A domain-adapted embedding model for automated APT group attribution from cyber threat intelligence text.

Developed by	AIT — Austrian Institute of Technology, Cybersecurity Group
Model type	Transformer encoder (ModernBERT) with contrastive fine-tuning
Language	English
License	Apache 2.0
Base model	cisco-ai/SecureBERT2.0-base
Paper	Coming soon

---

Model Description

FALCON (Finetuned Actor Linking via CONtrastive learning) is a cybersecurity embedding model that maps textual descriptions of attack behaviors to a vector space where descriptions belonging to the same APT group are close together and descriptions from different groups are far apart.

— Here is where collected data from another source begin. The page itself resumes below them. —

compound	space group	system	functional	result
InV₈C₄	C2/m	-	r²SCAN	ħω_p (r²SCAN) 2.26 eV; ρ(300 K) for 8 nm × 8 nm wire from r2SCAN 72.5 μΩ cm; phonon contribution to the resistivity at 77 K (Ziman formula, r2SCAN meta-GGA) 8.62 μΩ cm; Drude momentum relaxation time at room temperature calculated with r²SCAN 10.0 fs; phonon-limited (1/ρ)(dρ/dT) at room temperature from r2SCAN 0.416 % per K; ratio of the resistivity along the least conductive direction to that along the most conductive 2.25
Pb₃Au	I4̄2m	-	the bands' velocities (r2SCAN, with PBEsol's spin-orbit correction)	ħω_p (r²SCAN) 3.09 eV
Ir₅Ho₂B₄	Fmmm	-	r²SCAN	ħω_p (r²SCAN) 3.22 eV; ρ(300 K) for 8 nm × 8 nm wire from r2SCAN 48.5 μΩ cm; electron-phonon resistivity at 77 K in the Ziman approximation 7.81 μΩ cm; Drude momentum relaxation time at room temperature calculated with r²SCAN 9.6 fs; phonon-limited (1/ρ)(dρ/dT) at room temperature from r2SCAN 0.387 % per K; ratio of the largest to the smallest principal resistivity calculated with r2SCAN 2.13
CuTi₅Sb₃	P6₃/mcm	-	the bands' velocities (r2SCAN, with PBEsol's spin-orbit correction)	ħω_p (r²SCAN) 2.55 eV
SnNiSc	Pnma	-	r²SCAN	ħω_p (r²SCAN) 3.62 eV; ρ(300 K) for 8 nm × 8 nm wire from r2SCAN 37.5 μΩ cm; phonon contribution to the resistivity at 77 K (Ziman formula, r2SCAN meta-GGA) 5.71 μΩ cm; Drude momentum relaxation time at room temperature calculated with r²SCAN 11.7 fs; phonon-limited TCR at room temperature 0.355 % per K; ratio of the largest to the smallest principal resistivity calculated with r2SCAN 1.79
ZnAg₃La₂	Cm	-	r²SCAN	ħω_p (r²SCAN) 3.71 eV; ρ(300 K) for 8 nm × 8 nm wire from r2SCAN 59.4 μΩ cm; phonon contribution to the resistivity at 77 K (Ziman formula, r2SCAN meta-GGA) 11.97 μΩ cm; Drude scattering time τ at room temperature 6.54 fs; phonon-limited (1/ρ)(dρ/dT) at room temperature from r2SCAN 0.341 % per K; ratio of the largest to the smallest principal resistivity calculated with r2SCAN 1.35
Pd₂SrGe₂	I4/mmm	-	r²SCAN	ħω_p (r²SCAN) 5.45 eV; ρ(300 K) for 8 nm × 8 nm wire from r2SCAN 36.6 μΩ cm; phonon contribution to the resistivity at 77 K (Ziman formula, r2SCAN meta-GGA) 6.59 μΩ cm; Drude momentum relaxation time at room temperature calculated with r²SCAN 5.3 fs; phonon-limited (1/ρ)(dρ/dT) at room temperature from r2SCAN 0.345 % per K; ratio of the resistivity along the least conductive direction to that along the most conductive 1.37
IrHf₆Sb₂	P6̄2m	-	the bands' velocities (r2SCAN, with PBEsol's spin-orbit correction)	ħω_p (r²SCAN) 3.47 eV
Nb₃HfC₄	Pm3̄m	-	the bands' velocities (r2SCAN, with PBEsol's spin-orbit correction)	ħω_p (r²SCAN) 6.73 eV
SnNb₂B	P6₃/mmc	-	the bands' velocities (r2SCAN, with PBEsol's spin-orbit correction)	ħω_p (r²SCAN) 4.65 eV
Nd5GeSe4	I4/m	-	r²SCAN	ħω_p (r²SCAN) 4.60 eV; ρ(300 K) for 8 nm × 8 nm wire from r2SCAN 38.8 μΩ cm; phonon contribution to the resistivity at 77 K (Ziman formula, r2SCAN meta-GGA) 4.98 μΩ cm; Drude momentum relaxation time at room temperature calculated with r²SCAN 8.7 fs; phonon-limited (1/ρ)(dρ/dT) at room temperature from r2SCAN 0.350 % per K; ratio of the largest to the smallest principal resistivity calculated with r2SCAN 1.16
TlMg₂	P6̄2m	-	the bands' velocities (r2SCAN, with PBEsol's spin-orbit correction)	ħω_p (r²SCAN) 4.91 eV
La2PdAl4Ge2	I4/mmm	-	r²SCAN	ħω_p (r²SCAN) 3.71 eV; ρ(300 K) for 8 nm × 8 nm wire from r2SCAN 47.5 μΩ cm; phonon contribution to the resistivity at 77 K (Ziman formula, r2SCAN meta-GGA) 7.41 μΩ cm; Drude momentum relaxation time at room temperature calculated with r²SCAN 8.0 fs; phonon-limited TCR at room temperature 0.359 % per K; ratio of the largest to the smallest principal resistivity calculated with r2SCAN 4.04
PtGe₂	Fm3̄m	spin-orbit: if heavy	the bands' velocities (r2SCAN, with PBEsol's spin-orbit correction)	ħω_p (r²SCAN) 5.59 eV
Ni₂HoB	P6₄22	-	r²SCAN	ħω_p (r²SCAN) 2.01 eV; ρ(300 K) for 8 nm × 8 nm wire from r2SCAN 57.4 μΩ cm; electron-phonon resistivity at 77 K in the Ziman approximation 8.71 μΩ cm; Drude momentum relaxation time at room temperature calculated with r²SCAN 21.2 fs; phonon-limited (1/ρ)(dρ/dT) at room temperature from r2SCAN 0.386 % per K; ratio of the largest to the smallest principal resistivity calculated with r2SCAN 1.86
PbCdNa₂	F4̄3m	-	r²SCAN	ħω_p (r²SCAN) 2.49 eV; ρ(300 K) for 8 nm × 8 nm wire from r2SCAN 128.8 μΩ cm; phonon contribution to the resistivity at 77 K (Ziman formula, r2SCAN meta-GGA) 4.88 μΩ cm; Drude momentum relaxation time at room temperature calculated with r²SCAN 35.1 fs; phonon-limited (1/ρ)(dρ/dT) at room temperature from r2SCAN 0.342 % per K; ratio of the largest to the smallest principal resistivity calculated with r2SCAN 1.00
NiPd2Te2	Ibam	-	the bands' velocities (r2SCAN, with PBEsol's spin-orbit correction)	ħω_p (r²SCAN) 3.39 eV
V3WAl2C2	P3m1	-	r²SCAN	ħω_p (r²SCAN) 4.05 eV; ρ(300 K) for 8 nm × 8 nm wire from r2SCAN 23.0 μΩ cm; phonon contribution to the resistivity at 77 K (Ziman formula, r2SCAN meta-GGA) 1.65 μΩ cm; Drude momentum relaxation time at room temperature calculated with r²SCAN 14.8 fs; phonon-limited TCR at room temperature 0.442 % per K; ratio of the largest to the smallest principal resistivity calculated with r2SCAN 5.27
Al₂Ta₃C	P4₁32	-	the bands' velocities (r2SCAN, with PBEsol's spin-orbit correction)	ħω_p (r²SCAN) 1.94 eV
Tb5Te6	C2/m	-	r²SCAN	ħω_p (r²SCAN) 3.78 eV; ρ(300 K) for 8 nm × 8 nm wire from r2SCAN 48.5 μΩ cm; phonon contribution to the resistivity at 77 K (Ziman formula, r2SCAN meta-GGA) 9.07 μΩ cm; Drude momentum relaxation time at room temperature calculated with r²SCAN 8.1 fs; phonon-limited (1/ρ)(dρ/dT) at room temperature from r2SCAN 0.342 % per K; ratio of the largest to the smallest principal resistivity calculated with r2SCAN 1.76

Given a sentence like "The group has used spearphishing emails with malicious macro-enabled attachments to deliver initial payloads", FALCON produces a 768-dimensional embedding that can be used to classify which APT group performed that behavior.

Training Pipeline

cisco-ai/SecureBERT2.0-base (ModernBERT, 150M params)
        ↓
   Tokenizer Extension — Added APT group names + aliases as single tokens
        ↓
   MLM Fine-Tuning — Taught the model meaningful representations for new tokens
        ↓
   Supervised Contrastive Fine-Tuning (SupCon) — Shaped the embedding space
        so same-group descriptions cluster together
        ↓
   FALCON

What Makes FALCON Different

• Domain-adapted base: Built on SecureBERT 2.0, which already understands cybersecurity terminology, rather than a generic language model.
• Contrastive objective: Unlike classification-only models, FALCON optimizes the embedding geometry directly using Supervised Contrastive Loss (Khosla et al., 2020), producing embeddings suitable for retrieval, clustering, and few-shot classification.
• Name-agnostic: Group names are masked during contrastive training with [MASK], forcing the model to learn behavioral patterns rather than memorizing name co-occurrences.
• Alias-aware tokenizer: APT group names and their vendor-specific aliases (e.g., APT29, Cozy Bear, Midnight Blizzard, NOBELIUM) are single tokens, preventing subword fragmentation.

---

Intended Uses

Direct Use

• APT group attribution: Given a behavioral description from a CTI report, classify which threat actor is most likely responsible.
• Semantic search over CTI: Retrieve the most relevant threat actor profiles given a description of observed attack behavior.
• Threat actor clustering: Group unlabeled incident descriptions by behavioral similarity.
• Few-shot attribution: Attribute newly emerging APT groups with very few reference samples.

Downstream Use

• Fine-tuning for organization-specific threat actor taxonomies.
• Integration into SIEM/SOAR pipelines for automated triage.
• Enrichment of threat intelligence platforms with behavioral similarity scoring.

Out-of-Scope Use

• Attribution based on IOCs (hashes, IPs, domains) — FALCON operates on natural language text only.
• Real-time network traffic classification.
• Definitive legal or geopolitical attribution — FALCON is a decision-support tool, not an oracle.

---

How to Use

Feature Extraction (Embeddings)

import torch
from transformers import AutoModel, AutoTokenizer

model = AutoModel.from_pretrained("ait-cybersec/FALCON")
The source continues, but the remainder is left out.